- _Problem requirements_: Write out, word for word, the part of the listing below that opens with the line containing "O 5.194 4.322 10.356" and closes with the line containing "O 0.867 6.889 12.828", keeping both of those lines and adding no others.

- _Study material_:
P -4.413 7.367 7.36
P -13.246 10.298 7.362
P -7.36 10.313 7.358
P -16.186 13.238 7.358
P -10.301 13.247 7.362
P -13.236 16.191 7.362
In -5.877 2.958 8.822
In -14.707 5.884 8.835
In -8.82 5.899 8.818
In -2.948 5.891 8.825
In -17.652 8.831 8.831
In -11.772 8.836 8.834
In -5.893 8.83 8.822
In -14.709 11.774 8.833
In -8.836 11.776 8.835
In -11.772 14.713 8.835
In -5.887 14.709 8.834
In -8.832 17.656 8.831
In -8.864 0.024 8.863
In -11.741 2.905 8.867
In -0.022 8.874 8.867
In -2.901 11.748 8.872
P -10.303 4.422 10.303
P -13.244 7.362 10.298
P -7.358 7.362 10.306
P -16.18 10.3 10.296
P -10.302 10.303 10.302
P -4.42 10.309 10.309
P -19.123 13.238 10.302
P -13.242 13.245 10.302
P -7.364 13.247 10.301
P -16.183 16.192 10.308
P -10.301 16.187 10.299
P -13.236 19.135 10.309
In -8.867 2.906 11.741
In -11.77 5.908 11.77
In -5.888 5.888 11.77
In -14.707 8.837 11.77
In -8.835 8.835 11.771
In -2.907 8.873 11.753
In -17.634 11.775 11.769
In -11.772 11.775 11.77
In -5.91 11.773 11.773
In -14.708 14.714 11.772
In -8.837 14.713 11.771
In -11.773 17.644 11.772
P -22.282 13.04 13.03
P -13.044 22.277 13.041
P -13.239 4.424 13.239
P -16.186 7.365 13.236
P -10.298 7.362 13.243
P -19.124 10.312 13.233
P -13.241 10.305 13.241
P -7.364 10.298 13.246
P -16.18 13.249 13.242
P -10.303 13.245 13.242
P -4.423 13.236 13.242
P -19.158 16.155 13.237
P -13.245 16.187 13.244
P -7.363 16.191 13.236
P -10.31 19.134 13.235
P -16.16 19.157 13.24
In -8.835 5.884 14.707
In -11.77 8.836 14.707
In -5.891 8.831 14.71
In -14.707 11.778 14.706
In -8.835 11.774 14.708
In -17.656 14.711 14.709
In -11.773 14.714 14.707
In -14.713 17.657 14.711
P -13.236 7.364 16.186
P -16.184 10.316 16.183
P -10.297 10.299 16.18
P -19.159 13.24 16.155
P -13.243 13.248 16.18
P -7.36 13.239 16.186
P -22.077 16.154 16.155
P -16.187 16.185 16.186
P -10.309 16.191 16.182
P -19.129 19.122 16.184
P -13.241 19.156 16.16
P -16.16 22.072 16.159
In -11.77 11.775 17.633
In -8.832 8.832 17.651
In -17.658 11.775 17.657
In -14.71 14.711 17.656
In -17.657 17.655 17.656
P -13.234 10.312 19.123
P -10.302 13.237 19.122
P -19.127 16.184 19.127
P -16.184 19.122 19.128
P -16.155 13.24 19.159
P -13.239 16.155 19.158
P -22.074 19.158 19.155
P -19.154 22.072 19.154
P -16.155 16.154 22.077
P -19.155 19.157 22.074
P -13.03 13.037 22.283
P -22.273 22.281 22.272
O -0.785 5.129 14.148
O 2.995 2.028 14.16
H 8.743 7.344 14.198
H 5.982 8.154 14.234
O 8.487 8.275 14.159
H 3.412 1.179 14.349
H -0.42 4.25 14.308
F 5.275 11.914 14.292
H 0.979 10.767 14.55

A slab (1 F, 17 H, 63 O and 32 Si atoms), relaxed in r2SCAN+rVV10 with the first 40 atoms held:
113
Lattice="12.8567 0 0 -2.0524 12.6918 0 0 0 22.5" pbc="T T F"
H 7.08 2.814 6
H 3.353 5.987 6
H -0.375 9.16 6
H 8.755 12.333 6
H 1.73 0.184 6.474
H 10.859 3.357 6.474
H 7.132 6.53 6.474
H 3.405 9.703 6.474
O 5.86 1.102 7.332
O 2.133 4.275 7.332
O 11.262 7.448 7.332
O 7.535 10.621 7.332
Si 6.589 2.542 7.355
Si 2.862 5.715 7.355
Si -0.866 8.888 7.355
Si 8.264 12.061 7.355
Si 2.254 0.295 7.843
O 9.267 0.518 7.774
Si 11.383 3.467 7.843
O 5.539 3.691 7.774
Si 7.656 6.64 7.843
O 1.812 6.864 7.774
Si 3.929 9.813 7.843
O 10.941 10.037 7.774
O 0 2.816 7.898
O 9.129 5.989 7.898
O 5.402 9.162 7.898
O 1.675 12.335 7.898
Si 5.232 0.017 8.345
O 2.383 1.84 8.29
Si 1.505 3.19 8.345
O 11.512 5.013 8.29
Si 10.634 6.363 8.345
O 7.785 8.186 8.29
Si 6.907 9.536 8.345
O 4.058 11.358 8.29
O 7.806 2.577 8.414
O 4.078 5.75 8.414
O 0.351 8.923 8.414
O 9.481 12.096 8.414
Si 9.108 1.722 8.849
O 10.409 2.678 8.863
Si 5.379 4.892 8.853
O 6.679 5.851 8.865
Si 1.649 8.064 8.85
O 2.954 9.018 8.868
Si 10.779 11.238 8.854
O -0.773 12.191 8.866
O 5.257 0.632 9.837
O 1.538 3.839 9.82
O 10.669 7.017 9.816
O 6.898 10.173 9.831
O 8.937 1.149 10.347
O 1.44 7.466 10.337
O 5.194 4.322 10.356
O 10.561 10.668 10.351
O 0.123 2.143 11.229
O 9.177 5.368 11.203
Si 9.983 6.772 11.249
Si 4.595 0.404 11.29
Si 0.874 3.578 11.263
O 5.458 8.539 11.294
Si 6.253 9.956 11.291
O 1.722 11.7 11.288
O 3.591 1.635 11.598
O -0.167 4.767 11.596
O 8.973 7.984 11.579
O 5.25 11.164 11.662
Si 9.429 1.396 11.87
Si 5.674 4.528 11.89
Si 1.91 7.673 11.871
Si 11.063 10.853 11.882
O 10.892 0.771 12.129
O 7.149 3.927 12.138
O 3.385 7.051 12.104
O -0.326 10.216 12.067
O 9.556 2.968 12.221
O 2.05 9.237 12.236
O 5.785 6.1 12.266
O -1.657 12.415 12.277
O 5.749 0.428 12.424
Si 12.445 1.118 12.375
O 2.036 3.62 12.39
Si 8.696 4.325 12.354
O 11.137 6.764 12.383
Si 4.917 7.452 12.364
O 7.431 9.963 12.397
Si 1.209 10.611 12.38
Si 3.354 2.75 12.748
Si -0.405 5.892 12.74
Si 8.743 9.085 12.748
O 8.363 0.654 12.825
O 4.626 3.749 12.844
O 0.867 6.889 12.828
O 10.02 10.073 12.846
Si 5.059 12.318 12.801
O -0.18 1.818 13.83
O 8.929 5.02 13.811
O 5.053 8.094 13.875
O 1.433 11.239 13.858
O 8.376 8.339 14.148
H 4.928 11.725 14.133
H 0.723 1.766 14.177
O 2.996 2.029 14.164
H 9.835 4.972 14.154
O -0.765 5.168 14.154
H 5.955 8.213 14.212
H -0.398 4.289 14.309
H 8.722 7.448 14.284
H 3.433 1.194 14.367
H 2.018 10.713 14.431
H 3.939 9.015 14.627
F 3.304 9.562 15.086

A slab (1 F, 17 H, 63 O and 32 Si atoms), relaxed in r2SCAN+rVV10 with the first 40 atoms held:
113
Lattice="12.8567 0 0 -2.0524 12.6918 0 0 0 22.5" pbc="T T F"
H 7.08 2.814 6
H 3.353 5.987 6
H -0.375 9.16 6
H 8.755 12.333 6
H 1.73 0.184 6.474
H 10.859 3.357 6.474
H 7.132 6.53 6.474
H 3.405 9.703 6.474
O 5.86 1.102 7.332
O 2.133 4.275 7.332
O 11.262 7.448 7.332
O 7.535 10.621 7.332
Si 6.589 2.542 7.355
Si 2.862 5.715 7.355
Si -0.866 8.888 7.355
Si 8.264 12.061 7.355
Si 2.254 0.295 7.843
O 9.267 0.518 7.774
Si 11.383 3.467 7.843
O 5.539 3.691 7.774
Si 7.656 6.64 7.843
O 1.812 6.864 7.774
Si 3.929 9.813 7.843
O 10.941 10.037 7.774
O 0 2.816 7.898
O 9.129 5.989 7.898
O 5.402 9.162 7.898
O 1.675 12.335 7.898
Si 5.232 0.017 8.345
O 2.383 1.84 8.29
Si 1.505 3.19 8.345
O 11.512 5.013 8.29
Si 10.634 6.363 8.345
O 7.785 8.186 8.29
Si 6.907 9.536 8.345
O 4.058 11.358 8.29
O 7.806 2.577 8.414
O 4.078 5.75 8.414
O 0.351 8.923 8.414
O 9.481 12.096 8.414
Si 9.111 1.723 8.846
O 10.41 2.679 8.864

- _Output for this exercise_:
O 5.194 4.322 10.356
O 10.561 10.668 10.351
O 0.123 2.143 11.229
O 9.177 5.368 11.203
Si 9.983 6.772 11.249
Si 4.595 0.404 11.29
Si 0.874 3.578 11.263
O 5.458 8.539 11.294
Si 6.253 9.956 11.291
O 1.722 11.7 11.288
O 3.591 1.635 11.598
O -0.167 4.767 11.596
O 8.973 7.984 11.579
O 5.25 11.164 11.662
Si 9.429 1.396 11.87
Si 5.674 4.528 11.89
Si 1.91 7.673 11.871
Si 11.063 10.853 11.882
O 10.892 0.771 12.129
O 7.149 3.927 12.138
O 3.385 7.051 12.104
O -0.326 10.216 12.067
O 9.556 2.968 12.221
O 2.05 9.237 12.236
O 5.785 6.1 12.266
O -1.657 12.415 12.277
O 5.749 0.428 12.424
Si 12.445 1.118 12.375
O 2.036 3.62 12.39
Si 8.696 4.325 12.354
O 11.137 6.764 12.383
Si 4.917 7.452 12.364
O 7.431 9.963 12.397
Si 1.209 10.611 12.38
Si 3.354 2.75 12.748
Si -0.405 5.892 12.74
Si 8.743 9.085 12.748
O 8.363 0.654 12.825
O 4.626 3.749 12.844
O 0.867 6.889 12.828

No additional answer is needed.